→ Your tasks
A) According to the observability chapter below, which systems theorist noted that "Complex systems are intrinsically hazardous systems"?
B) List the four hazards that the observability chapter names as ones a container faces.

→ Source passage

*** Begin section ***

Chapter 1. The Three Phases of Observability: An Outcomes-Focused Approach

The cloud native ecosystem has changed how people around the world work. It allows us to build scalable, resilient, and novel software architectures with idiomatic backend systems by using the power of the open source ecosystem and open governance.

How does it do that? Distributed architectures. The introduction of containers made the cloud flexible, and empowered distributed systems. However, the ever-changing nature of these systems can cause them to fail in a multitude of ways. Distributed systems are inherently complex, and, as systems theorist Richard Cook notes, “Complex systems are intrinsically hazardous systems.”1

Think about how many different hazards a container faces: it can be terminated, it can run out of memory, it can fail the readiness probes, or its pods can be evicted from a restarting node, to name a few. These additional complexities are a trade-off for highly flexible, scalable, and resilient distributed architectures.

*** End section ***

→ Information given
*** Begin section ***

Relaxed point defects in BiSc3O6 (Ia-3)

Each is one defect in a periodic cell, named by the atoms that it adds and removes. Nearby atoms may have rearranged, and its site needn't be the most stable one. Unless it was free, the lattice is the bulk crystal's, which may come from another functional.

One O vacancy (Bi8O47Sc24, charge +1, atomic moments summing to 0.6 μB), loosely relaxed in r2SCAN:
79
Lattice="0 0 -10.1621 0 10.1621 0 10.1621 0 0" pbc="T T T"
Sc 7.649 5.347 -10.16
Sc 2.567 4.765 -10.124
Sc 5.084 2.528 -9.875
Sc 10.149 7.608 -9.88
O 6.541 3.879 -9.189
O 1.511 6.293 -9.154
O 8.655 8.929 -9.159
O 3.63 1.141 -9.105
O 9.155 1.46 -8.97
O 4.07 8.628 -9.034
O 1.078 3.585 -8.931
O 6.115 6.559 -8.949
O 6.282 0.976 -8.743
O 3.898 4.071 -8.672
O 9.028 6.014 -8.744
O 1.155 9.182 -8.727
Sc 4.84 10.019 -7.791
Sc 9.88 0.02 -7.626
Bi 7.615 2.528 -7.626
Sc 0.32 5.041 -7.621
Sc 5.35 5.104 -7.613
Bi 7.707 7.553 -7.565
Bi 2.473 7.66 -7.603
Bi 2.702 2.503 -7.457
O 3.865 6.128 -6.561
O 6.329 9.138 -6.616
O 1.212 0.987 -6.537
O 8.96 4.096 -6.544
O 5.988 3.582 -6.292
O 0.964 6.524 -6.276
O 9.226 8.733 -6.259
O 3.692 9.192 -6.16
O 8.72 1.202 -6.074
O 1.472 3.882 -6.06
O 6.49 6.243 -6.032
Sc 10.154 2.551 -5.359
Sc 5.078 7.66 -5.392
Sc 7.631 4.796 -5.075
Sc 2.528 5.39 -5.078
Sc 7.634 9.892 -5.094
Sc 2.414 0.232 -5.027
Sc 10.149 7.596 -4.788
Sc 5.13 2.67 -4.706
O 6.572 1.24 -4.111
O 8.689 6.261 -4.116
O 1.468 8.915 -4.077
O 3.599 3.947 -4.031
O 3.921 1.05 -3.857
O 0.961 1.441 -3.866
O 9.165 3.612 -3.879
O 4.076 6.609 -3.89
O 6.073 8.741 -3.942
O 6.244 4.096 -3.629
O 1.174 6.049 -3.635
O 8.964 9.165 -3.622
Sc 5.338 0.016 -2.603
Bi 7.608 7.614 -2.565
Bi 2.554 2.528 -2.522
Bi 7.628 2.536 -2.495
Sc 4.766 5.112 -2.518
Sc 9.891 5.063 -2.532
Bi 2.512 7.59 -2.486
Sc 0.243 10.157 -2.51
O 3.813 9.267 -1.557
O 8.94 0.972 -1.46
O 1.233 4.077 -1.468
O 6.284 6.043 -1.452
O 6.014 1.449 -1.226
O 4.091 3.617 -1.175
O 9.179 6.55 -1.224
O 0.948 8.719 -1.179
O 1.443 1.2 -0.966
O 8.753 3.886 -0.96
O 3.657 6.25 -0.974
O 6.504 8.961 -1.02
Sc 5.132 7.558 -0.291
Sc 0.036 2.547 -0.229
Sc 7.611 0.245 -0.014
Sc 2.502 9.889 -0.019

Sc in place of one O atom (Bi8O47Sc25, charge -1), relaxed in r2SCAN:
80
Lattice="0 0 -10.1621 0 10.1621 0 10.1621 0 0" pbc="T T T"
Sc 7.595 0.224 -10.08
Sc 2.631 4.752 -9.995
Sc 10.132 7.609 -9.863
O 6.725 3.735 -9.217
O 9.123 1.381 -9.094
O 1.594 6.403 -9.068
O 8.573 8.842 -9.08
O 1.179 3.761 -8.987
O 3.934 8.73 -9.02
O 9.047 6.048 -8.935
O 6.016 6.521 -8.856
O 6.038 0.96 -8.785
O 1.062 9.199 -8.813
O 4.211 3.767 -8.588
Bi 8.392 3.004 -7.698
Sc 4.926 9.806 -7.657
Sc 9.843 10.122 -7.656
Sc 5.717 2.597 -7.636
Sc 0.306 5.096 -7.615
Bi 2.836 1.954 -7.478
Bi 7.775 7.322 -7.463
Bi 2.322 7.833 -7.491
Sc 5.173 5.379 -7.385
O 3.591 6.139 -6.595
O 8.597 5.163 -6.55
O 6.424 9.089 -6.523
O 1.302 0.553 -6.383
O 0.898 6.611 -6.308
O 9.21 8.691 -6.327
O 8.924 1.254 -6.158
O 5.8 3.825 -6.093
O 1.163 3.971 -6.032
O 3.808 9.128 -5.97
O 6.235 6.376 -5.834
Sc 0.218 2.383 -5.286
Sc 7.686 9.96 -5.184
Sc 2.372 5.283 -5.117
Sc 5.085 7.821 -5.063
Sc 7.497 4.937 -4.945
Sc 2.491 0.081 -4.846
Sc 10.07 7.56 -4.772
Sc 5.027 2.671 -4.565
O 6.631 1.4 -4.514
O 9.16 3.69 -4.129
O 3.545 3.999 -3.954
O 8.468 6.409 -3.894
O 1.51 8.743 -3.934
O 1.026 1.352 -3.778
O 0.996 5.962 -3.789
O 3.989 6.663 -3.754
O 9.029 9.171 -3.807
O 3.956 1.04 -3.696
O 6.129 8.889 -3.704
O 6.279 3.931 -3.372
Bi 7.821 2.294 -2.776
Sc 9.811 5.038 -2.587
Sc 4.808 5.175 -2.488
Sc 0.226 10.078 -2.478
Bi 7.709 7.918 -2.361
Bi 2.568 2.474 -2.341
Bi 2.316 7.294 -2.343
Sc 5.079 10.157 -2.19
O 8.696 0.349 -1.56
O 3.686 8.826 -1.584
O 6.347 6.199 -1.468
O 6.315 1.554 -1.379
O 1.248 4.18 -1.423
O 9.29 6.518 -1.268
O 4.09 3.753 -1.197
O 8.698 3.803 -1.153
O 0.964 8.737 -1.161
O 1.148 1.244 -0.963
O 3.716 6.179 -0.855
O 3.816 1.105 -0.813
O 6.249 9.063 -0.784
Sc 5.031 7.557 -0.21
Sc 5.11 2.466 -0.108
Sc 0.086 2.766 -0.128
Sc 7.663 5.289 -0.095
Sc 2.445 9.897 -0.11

*** End section ***

→ Responses per task
A) Richard Cook

B)
- It can be terminated.
- It can run out of memory.
- It can fail the readiness probes.
- Its pods can be evicted from a restarting node.